The Commissioner for Enterprise and Industry Policy

• Avoid the ‘zombification’ of Europe’s economy. Governments may be tempted to encourage or force banks to provide credit to businesses which are not viable in the current form to prevent them from restructuring if that means making significant redundancies. Such action would turn them into ‘zombie banks’ which are insolvent but protected by national authorities and would have similar effects on other businesses.

• You should defend the vision of a European Union leads in frontier innovation, breeds world-class new companies and maintains the prosperity of its citizens. The emphasis should be on creating the right framework conditions for success.

• Ensure that the policy responses to the crisis do not weaken European economic integration. There is a distinct risk that government action will lead to the fragmentation of Europe’s single market which is among the EU’s most valuable but also most fragile assets.

• You should make the restructuring of industries severely damaged by the crisis the main focus of your term. This is a temporary but crucial task as existing policy tools such as competition policy and single market policy may not suffice to meet the challenges given the magnitude of the economic shock.

• You may wish to take a similar approach to Etienne Davignon, you predecessor in the late 1970s and early 1980s when national governments’ support of troubled sectors threatened the common market. The ‘Davignon Plan’, implemented in the 1980s involved accepting governments’ state aid in exchange for coordinated restructuring plans that drastically reduced production capacity.

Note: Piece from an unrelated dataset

FeC3O3S (P-1): theory against experiment

Volume: calculated: DFT-r2SCAN 17.59 Å³/atom; r2SCAN+rVV10 15.92 Å³/atom | measured: 17.12 Å³/atom (180 K, diffraction)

• A similar approach could now be used in the automotive sector which suffers from structural overcapacity as a result of changing market conditions and has been badly hit by the crisis. Davignon’s approach of joint action by the member states, spearheaded by the Commission could be usefully replicated today.

• Industry specific EU task forces should be formed that would help you to coordinate national governments’ moves and to suggest relevant EU decisions. Such task forces would report to you and if well designed and managed, could play a powerful role providing a shared understanding of industry dynamics and could be a catalyst of joint actions where a fragmentation of policy initiatives is leading to demonstrably inefficient outcomes.